The defendant argues that it was error to deny his motion for a reporter and that the absence of a reporter impaired his right of appeal.
The North Carolina General Statutes require only that "[c]ourt-reporting personnel shall be utilized, if available, for the reporting of civil trials in the district court." G.S. 7A-198 (emphasis added). If a reporter is not available in any county, other means may be employed to take the testimony. Ibid. The defendant made no motion that any other means be employed when his motion for a court reporter was denied.

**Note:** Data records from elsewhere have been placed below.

Computed values

We ran DFT-r2SCAN on RaCd2As2 (P-3m1, trigonal) and found that its lattice constant a is 4.580 Å, its lattice constant c is 7.943 Å, its density is 6.912 g/cm³ and its mean distance to the nearest neighbour is 2.895 Å.
We ran DFT-r2SCAN on alpha-Ga4GeO8 and found that its lattice constant a is 12.22 Å, its lattice constant b is 3.003 Å, its lattice constant c is 9.400 Å, its density is 5.645 g/cm³, its mean distance to the nearest neighbour is 1.850 Å and its β of the conventional cell is 125.1 °. Measurements on it find a = 12.169, b = 3.005, c = 9.414 Å (diffraction, on the paper's own axes).
We ran r2SCAN+D3(BJ) on VNO2F6 (Cmmm, orthorhombic) and found that its lattice constant a is 6.699 Å, its lattice constant c is 5.406 Å, its density is 2.850 g/cm³ and its mean distance to the nearest neighbour is 1.580 Å.
We ran DFT-r2SCAN on MoSi5C6 (P3m1) and found that its lattice constant a is 3.090 Å, its lattice constant c is 15.62 Å, its density is 3.968 g/cm³ and its mean distance to the nearest neighbour is 1.897 Å.
We ran DFT-r2SCAN on Al2ZrO5 (Cmcm) (-1% biaxial strain in the (001) plane) and found that its lattice constant a is 3.596 Å, its lattice constant b is 9.440 Å, its lattice constant c is 10.42 Å, its density is 4.228 g/cm³, its mean distance to the nearest neighbour is 1.872 Å and its shortest distance from O to its first shell of neighbours is 1.807 Å.
When N2SeS2O2 (C2/c, monoclinic) (at 2 gigapascals) is calculated with r2SCAN+D3(BJ), the lattice constant a is 15.90 Å, the lattice constant b is 4.306 Å, the lattice constant c is 6.560 Å, the density is 3.041 g/cm³, the mean distance to the nearest neighbour is 1.536 Å and the shortest distance from Se to its first shell of neighbours is 1.809 Å.
We ran DFT-r2SCAN on GeSiO4 (Cmmm) (+1% biaxial strain in the (001) plane) and found that its lattice constant a is 6.108 Å, its lattice constant b is 6.174 Å, its lattice constant c is 2.761 Å, its density is 5.255 g/cm³, its mean distance to the nearest neighbour is 1.811 Å and its shortest distance from Ge to its first shell of neighbours is 1.854 Å.
We ran DFT-r2SCAN on fluorite-type PtAl2 (Fm-3m) (+2.4% uniaxial strain along [111]) and found that its lattice constant a is 5.920 Å, its density is 7.979 g/cm³, its mean distance to the nearest neighbour is 2.556 Å, its shortest distance from Al to its first shell of neighbours is 2.556 Å, its longest distance from Al to its first shell of neighbours is 2.585 Å and its mean transverse strain is -0.830 %. In the lab, unstrained PtAl2 (anti-CaF2 type, Fm-3m) shows a = 5.912 Å (powder XRD with LaB6 standard). In the lab, unstrained PtAl2 (Fm-3m) shows a density of 7.963 g/cm³ (X-ray).
When AgAlO2 (Pna2_1, orthorhombic) is calculated with DFT-HSE06, the lattice constant a is 5.451 Å, the lattice constant b is 6.976 Å, the lattice constant c is 5.406 Å, the density is 5.391 g/cm³, the mean distance to the nearest neighbour is 1.910 Å and the mean distance from O to its 2 nearest neighbours is 1.761 Å. In the lab, it shows a = 5.431, b = 6.98, c = 5.375 Å (diffraction, on the paper's own axes).
We ran DFT-r2SCAN on ScAu2Zn (Fm-3m, cubic) and found that its lattice constant a is 6.526 Å, its density is 12.05 g/cm³ and its mean distance to the nearest neighbour is 2.826 Å.
When Zr3SSeTe4 (P3m1) is calculated with r2SCAN+rVV10, the lattice constant a is 3.898 Å, the lattice constant c is 19.66 Å, the density is 5.746 g/cm³, the mean distance to the nearest neighbour is 2.782 Å, the shortest distance from S to its first shell of neighbours is 2.576 Å and the longest distance from S to its first shell of neighbours is 2.576 Å.
We ran DFT-r2SCAN on Ba4Hf3TiO12 (Amm2) and found that its lattice constant a is 16.44 Å, its lattice constant b is 5.881 Å, its lattice constant c is 5.899 Å, its density is 7.715 g/cm³ and its mean distance to the nearest neighbour is 2.191 Å.
When In7AlAs8 (R3m) is calculated with DFT-r2SCAN, the lattice constant a is 4.281 Å, the lattice constant c is 83.94 Å, the density is 5.347 g/cm³ and the mean distance to the nearest neighbour is 2.605 Å.
When Cu2HgGeSSe3 (Cm, monoclinic) is calculated with DFT-r2SCAN, the lattice constant a is 8.076 Å, the lattice constant b is 8.104 Å, the lattice constant c is 6.766 Å, the density is 6.218 g/cm³, the mean distance to the nearest neighbour is 2.362 Å and the β of the conventional cell is 126.2 °.
When Sc2N (R-3m) is calculated with r2SCAN+D3(BJ), the lattice constant a is 3.206 Å, the lattice constant c is 31.97 Å, the density is 3.639 g/cm³ and the mean distance to the nearest neighbour is 2.217 Å.
We ran r2SCAN+D3(BJ) on TaF4 (I4/mmm) and found that its lattice constant a is 4.065 Å, its density is 6.551 g/cm³, its mean distance to the nearest neighbour is 1.942 Å, its shortest distance from F to its first shell of neighbours is 1.881 Å and its longest distance from F to its first shell of neighbours is 2.032 Å.
We ran DFT-HSE06 on CaBi2O6 (P-31m, trigonal) ((0001) biaxial strain, ε = -1%) and found that its lattice constant a is 5.448 Å, its lattice constant c is 5.099 Å, its density is 7.018 g/cm³, its mean distance to the nearest neighbour is 2.123 Å, its shortest distance from Ca to its first shell of neighbours is 2.417 Å and its longest distance from Ca to its first shell of neighbours is 2.417 Å.
When SrPd2Sb (R-3m, rhombohedral) is calculated with DFT-r2SCAN, the lattice constant a is 4.612 Å, the lattice constant c is 15.53 Å, the density is 7.351 g/cm³ and the mean distance to the nearest neighbour is 2.800 Å.
When HfPt2Au (I4/mmm) (+1% biaxial strain in the (001) plane) is calculated with DFT-r2SCAN, the lattice constant a is 4.107 Å, the lattice constant c is 7.972 Å, the density is 18.91 g/cm³, the mean distance to the nearest neighbour is 2.862 Å, the shortest distance from Au to its first shell of neighbours is 2.862 Å and the longest distance from Au to its first shell of neighbours is 2.904 Å.
We ran DFT-r2SCAN on Rh3NiGa2 (P-3m1) and found that its lattice constant a is 4.206 Å, its lattice constant c is 5.152 Å, its density is 10.66 g/cm³ and its mean distance to the nearest neighbour is 2.541 Å.
When Ni3Ga2Al (P4/mmm, tetragonal) is calculated with DFT-r2SCAN, the lattice constant a is 2.878 Å, the lattice constant c is 8.582 Å, the density is 8.000 g/cm³, the mean distance to the nearest neighbour is 2.486 Å and the mean distance from Al to its 8 nearest neighbours is 2.483 Å.
We ran DFT-r2SCAN on SrIr2B2 (Fddd, orthorhombic) and found that its lattice constant a is 6.064 Å, its lattice constant b is 9.418 Å, its lattice constant c is 10.71 Å, its density is 10.72 g/cm³ and its mean distance to the nearest neighbour is 2.299 Å. In experiments on SrIr2B2 (Fddd), a = 10.723 Å (on the paper's own axes).
We ran DFT-r2SCAN on NiSnSb (Pmn2_1, orthorhombic) and found that its lattice constant a is 3.504 Å, its lattice constant b is 5.469 Å, its lattice constant c is 6.505 Å, its density is 7.969 g/cm³ and its mean distance to the nearest neighbour is 2.550 Å.
When Sc3In3Al2N8 (P2/m, monoclinic) (uniaxially strained by -3% along [010]) is calculated with DFT-r2SCAN, the lattice constant a is 5.495 Å, the lattice constant b is 6.133 Å, the lattice constant c is 5.542 Å, the density is 6.118 g/cm³, the mean distance to the nearest neighbour is 2.162 Å and the shortest distance from Al to its first shell of neighbours is 2.090 Å.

There are no cases on this point in North Carolina. Other jurisdictions have, however, held that it is not error for the trial judge to fail to appoint a stenographer to take down the testimony where no stenographer is available. Lindsey v. Caston, 118 S.W.2d 843, Tex. Civ. App. (1938); Universal Life Ins. Co. v. Larremore, 32 S.W.2d 964, Tex. Civ. App. (1930). If the case is one in which a court reporter's services can be dispensed with without prejudice, and no reporter can be found, it is not error to refuse a motion for the services of a reporter. 53 Am. Jur., Trial, 30; Frost v. Witter, 132 Cal. 421, 64 P. 705 (1901).
A hearing of this nature may be conducted on affidavits only and without oral testimony. Miller v. Miller, 270 N.C. 140, 153 S.E.2d 854 (1967). Nevertheless, oral testimony was introduced in the instant case. Even so the absence of stenographic notes is not always fatal. State v. Sanders, 280 N.C. 67, 185 S.E.2d 137 (1971); State v. Allen, 4 N.C. App. 612, 167 S.E.2d 505 (1969).
The defendant has not shown any prejudice by the denial of his motion. A new trial will be granted only for prejudicial error. 1 Strong, N.C. Index 2d, Appeal and Error, 47.
In the trial of this case we find
No error.
Judges BRITT and GRAHAM concur.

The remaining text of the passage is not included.